This artist’s paintings entrance and intrigue to a degree that those of the great initiators of postwar, world-conquering American abstract painting no longer do. In the work of Pollock, De Kooning, Rothko, Motherwell, Kline, Still, and Newman, for example, it has become easy enough to say how their paint was applied to canvas, and to assess the resulting technical effect, by merely observing the finished product.
In the paintings of that generation, there is no real mystery now, if there ever was, as to how the works were physically executed, and what anti-skills may have been required. The same may be said of the next generation’s Color-Field, Post-Painterly, and Minimalist abstraction: work by artists such as Olitski, Noland, Frankenthaler, and Stella, with a notable exception in some of the gravity-assisted work of Morris Louis.
All these artists produced canvases whose technique, or express lack thereof, quickly became obvious to the initiated: a variety of manners which gave logical rise to terms like Action Painting and painting-as-process. Despite the new-world shock of their revolutionary, non-depictive nature, these were not paintings whose technical qualities were mysterious and fundamentally astounding. Indeed, much of this art inherently flaunted its deliberate, often spontaneous crudeness: its dripped, poured, slung, sloshed, scraped, spread, splattered, mucked-over, and/or house-brushed rejection of delicacy.
That phase of art history paved the way for the rebirth of a conscious yet liberated refinement so spectacularly employed in the work of Marlene Tseng Yu. Like natural wonders beheld for the first time, her paintings can literally take one’s breath away, with the lovely, deep mystery of their technique. Her paintings both enter technically unexplored territory, and achieve effects that are unprecedented. Critical inquiry has yet to uncover and explicate this artist’s methods whose results are so freshly dazzling. Her work belongs to the current innovative frontier of contemporary art in that it comprises a new, thorough exploitation of the physical properties and possibilities of paint on canvas and paper.
For centuries, art at the highest cultural level strove to imitate nature. But in the present century, it embarked upon a relentless process of breaking down and purging its own arbitrary, authoritarian artificiality. Yu’s work transcends this now-exhausted era of analytically dismantling the former resources of painting. Her art has come to imitate nature again in a new way, and has culturally paralleled or converged with the intellectual emergence of chaos mathematics and fractal geometry. Yu’s hitherto unimaginable paintings now stand on equal footing with that science’s iconoclasm, in representing to us a new-true empirical nature of the physical world experienced through our sense of sight.
The import of postwar abstract painting was mostly a matter of what a given artist was dismantling, or dispensing with. Jackson Pollock eliminated the brushstroke and divested line of any depictive function, so that it finally became the mere evidence of an arm’s motion in dripping the paint onto and across the canvas. Mark Rothko eliminated line altogether. The quadrilateral forms in his paintings have only blurred, non-linear edges, so that pure color resonance became the essential point of his art. Morris Louis found a way even to take the motion of the human hand out of the act of applying paint, by simply letting the liquid acrylic stream across the canvas by laws of gravity. At last, the clean Minimalism of Ellsworth Kelly then removed all trace of human agency from painting.

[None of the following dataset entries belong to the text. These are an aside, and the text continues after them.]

Nb7Pt6 (R-3m)

Nb7Pt6 was derived from Nb7Ni6 (R-3m) by replacing Ni by Pt.

How was it computed?
VASP relaxed the cell in PBEsol, with PBE PAW potentials (Nb_sv, Pt), a 500 eV cutoff, Gaussian smearing of 0.1 eV. A copy was also relaxed with the machine-learned potential SevenNet-0 and r2SCAN (VASP).

Computing times, on virtual CPUs of a shared server
Method | k-points | One run
PBEsol (VASP) | 8×8×8 | 2.7 min on 8 CPUs
r2SCAN (VASP) | 8×8×8 | 6.2 min on 16 CPUs
SevenNet-0 | n/a | under 1 s on 1 CPU
One run is the wall time to compute the 13-atom cell from scratch, at fixed geometry with those k-points, plus any analysis of its bands, orbitals and charges, which differs between methods.

The density of states is a broadened average over interpolated bands, and can be 20% or more from the value at the Fermi level itself.

Where are the atoms?
The crystal is trigonal (R-3m). Its primitive cell in fractional coordinates:
a, b, c = 5.201, 5.201, 9.646 Å; α, β, γ = 105.64°, 90°, 120°
Pt 0.0893 0.673 0.7623
Pt 0.0893 0.1786 0.7623
Pt 0.5837 0.673 0.7623
Pt 0.9107 0.327 0.2377
Pt 0.9107 0.8214 0.2377
Pt 0.4163 0.327 0.2377
Nb 0 0 0
Nb 0.1646 0.3292 0.4938
Nb 0.8354 0.6708 0.5062
Nb 0.3476 0.6953 0.0429
Nb 0.6524 0.3047 0.9571
Nb 0.4533 0.9066 0.3599
Nb 0.5467 0.0934 0.6401

What does the calculation predict?
Property | Method and value
Formation energy (eV/atom) | PBEsol gives −0.504, SevenNet-0 gives −0.445
Volume per atom (Å³) | PBEsol gives 16.52, SevenNet-0 gives 17.17, r2SCAN gives 17.01
Bulk modulus (GPa) | SevenNet-0 gives 206
Density of states within 0.4 eV of E_F (states/eV per atom) | PBEsol gives 0.82, r2SCAN gives 0.79

It has no band gap in PBEsol, and the states at the Fermi level are mainly Nb d and Pt d.

What is known of its stability?
At 0 K, SevenNet-0 finds a vibration that is very soft or unstable.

The development of abstract painting was thus a gradual, inexorable process of the divestiture of technical elements. This succession is brought to a screeching halt in the work of Marlene Tseng Yu. Instead of impoverishing the artistic discipline she practices, her work replenishes it with an amazing recovery and advancement of the technical resources of painting. Her work displays a rich variety of original technical effects and accomplishments, and creates a distinct new version of the possibilities of non-figural visual imagery. It also raises the newly resurrected issue of artistic beauty in a way not previously explored with such painterly profundity.

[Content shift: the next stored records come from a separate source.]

Crystal record: Co4PdPt (Cm)

Co4PdPt was modelled from Co4PdNi (Cm; itself made from Co by substitution) by replacing Ni by Pt.

We optimised the atoms and lattice with plane-wave PBEsol, keeping the symmetry. We then ran the hybrid HSE06 and r2SCAN on the result. For comparison we relaxed it with the machine-learned potential MACE-MPA-0.

Computing times, on virtual CPUs of a shared Intel Xeon server
Method | k-points | One run
PBEsol | 14×14×14 | 3 min on 8 CPUs
r2SCAN | 14×14×14 | 1.7 min on 12 CPUs
HSE06 | 11×11×11 | 8 min on 16 CPUs
MACE-MPA-0 | n/a | under 1 s on 1 CPU
PBEsol+DMFT (w2dynamics) | 14×14×14 | not given
One run is the wall time to compute the 6-atom cell from scratch, at fixed geometry with those k-points, plus any analysis of its bands, orbitals and charges, which differs between methods. DMFT's k-points and times are for primitive cells, which can have fewer atoms, and one run covers its bands and all the iterations of its loop.

HSE06 tends to make a metal's bands too wide and its moments too large, so a GGA is often nearer to measurement. The density of states is a broadened average over interpolated bands, and can be 20% or more from the value at the Fermi level itself. The spins were started parallel, and another order may lie lower.

Spin moment per atom (μB): PBEsol gives 1.27, HSE06 gives 1.41, r2SCAN gives 1.38
Volume per atom (Å³): PBEsol gives 12.11, MACE-MPA-0 gives 12.76
Bulk modulus (GPa): MACE-MPA-0 gives 197
Density of states at E_F (states/eV per atom): PBEsol gives 1.00, HSE06 gives 0.28, r2SCAN gives 0.80

It has no band gap in PBEsol, and the states at the Fermi level are mainly Co d. It has none in HSE06 either. Dynamical mean-field theory (PBEsol+DMFT in w2dynamics; U = 7.3 eV and J = 0.88 eV on Co d; U = 5.1 eV and J = 0.7 eV on Pd d) describes the paramagnet at 600 K. Such results depend on U and J. The paramagnet is a metal whose quasiparticles are damped, so its mass enhancement is rough. It has a mass enhancement of 3.2 and unscreened d moments of up to 1.3 μB.

At 0 K, MACE-MPA-0 finds no imaginary vibration in a supercell of 48 atoms.

The crystal is monoclinic (Cm). Its primitive cell in JSON:
{"lattice_angstrom": [[0.0, -2.6068, 0.0], [-4.2384, 1.3034, -0.0367], [-1.2121, 1.3034, -6.5846]], "species": ["Co", "Co", "Co", "Co", "Pt", "Pd"], "fractional": [[0.6656, 0.9991, 0.3321], [0.0004, 0.5147, 0.486], [0.6659, 0.4984, 0.8334], [0.3354, 0.4872, 0.1836], [0.0024, 0.9946, 0.0102], [0.3303, 0.006, 0.6547]]}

Yu’s work has been as enthusiastically admired as any exhibition the Las Vegas Museum has mounted in the two years it has occupied its stirring new quarters. As LVAM’s second-anniversary show, her work has filled the waiting walls of the museum to an extent and to an effect that no other art has yet done, or is likely to do again soon. Her work is earthly in its swirling, dizzying detail, yet cosmic in its sweeping scale and scope. The artist herself has spoken of the revelation that seeing her work in this museum’s soaring setting has been to her: a vastness of view not afforded in her studio in New York, that high, imperial citadel of culture where acreage comes so dear, and where the stupendous vistas are vertical.

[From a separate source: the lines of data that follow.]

Crystal record: Rb2NiI5 (I4mm)

Rb2NiI5 was modelled from Cs2NiBr5 (I4mm) by replacing Cs by Rb, then replacing Br by I.

The geometry is from r2SCAN (our DFT code, 500 eV cutoff) under symmetry constraints. Values from the hybrid HSE06 (our DFT code) and PBEsol (our DFT code) follow a separate relaxation.

Computing times, on virtual CPUs of a shared AMD EPYC server
Method | k-points | One run
r2SCAN (our DFT code) | 7×7×7 | 3.8 min on 2 CPUs
PBEsol (our DFT code) | 7×7×7 | 3.9 min on 1 CPU
r2SCAN (our DFT code, second run) | 7×7×7 | 2 min on 2 CPUs
TASK (VASP) | 7×7×7 | not given
HSE12 (our DFT code) | 7×7×7 | 3.7 min on 16 CPUs
HSE06 (our DFT code) | 7×7×7 | 2.3 min on 16 CPUs
HSE06 (VASP) | 6×6×6 | not given
PBEsol+DMFT (w2dynamics) | 6×6×6 | not given
One run is the wall time to compute the 8-atom cell from scratch, at fixed geometry with those k-points, plus any analysis of its bands, orbitals and charges, which differs between methods. HSE06 (VASP) takes its exact exchange from every second k-point along each axis. DMFT's k-points and times are for primitive cells, which can have fewer atoms, and one run covers its bands and all the iterations of its loop.

Spin-orbit coupling is left out of the properties listed below, though the crystal holds I. The formation energy's elemental references include the I2 molecule. Bulk Rb2NiI5 was computed with parallel spins. At its relaxed geometry under PBEsol, the lower of two antiparallel starts ends within 15 meV per magnetic atom, so the true order is left open. That test may not hold for r2SCAN, which finds much larger moments.

The crystal is tetragonal (I4mm). Its primitive cell in JSON:
{"lattice_angstrom": [[-4.1507, 4.1507, 4.998], [4.1507, -4.1507, 4.998], [4.1507, 4.1507, -4.998]], "species": ["Ni", "I", "I", "I", "I", "I", "Rb", "Rb"], "fractional": [[0.7817, 0.7817, 0.0], [0.0453, 0.0453, 0.0], [0.9622, 0.5228, 0.0], [0.9622, 0.9622, 0.4394], [0.5228, 0.9622, 0.0], [0.5228, 0.5228, 0.5606], [0.4951, 0.9951, 0.5], [0.9951, 0.4951, 0.5]]}

At 0 K, r2SCAN finds no imaginary vibration at the zone centre.

Property | r2SCAN | HSE06 | PBEsol
Band gap (eV) | 0.45 | 0.45 | 0.00
Formation energy (eV/atom) | −1.095 | −1.048 | −0.975
Spin moment per atom (μB) | 0.13 | 0.12 | 0.12
Volume per atom (Å³) | 43.05 | 44.05 | 39.79

In r2SCAN the valence edge is mainly I p; the conduction edge is mainly I p and Ni d. Dynamical mean-field theory (PBEsol+DMFT in w2dynamics; U = 8.9 eV and J = 0.93 eV on Ni d; a static U of 3 eV on I p) describes the paramagnet at 600 K. Such results depend on U and J, and a gap is typically 0.6 eV off. The paramagnet is an insulator, whose states are 58% Ni d just below the gap and 20% just above. It has a gap of about 0.4 eV and unscreened d moments of up to 1.2 μB.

Marlene Tseng Yu’s art ranges from magnified-microscopic to as monumental as the walls of a canyon on Mars. Here in the open American west, her work expands the spirit like cinemascope, deepening our breath and exalting our vision. Her art thrusts one thrilled into the renewing endlessness, the immeasurable, churning cosmos of the forces of nature we live within. Her paintings orbit around one in this museum with awe: a fearsome love of the earth as deep as the Pacific, as wide as the beautiful western sky.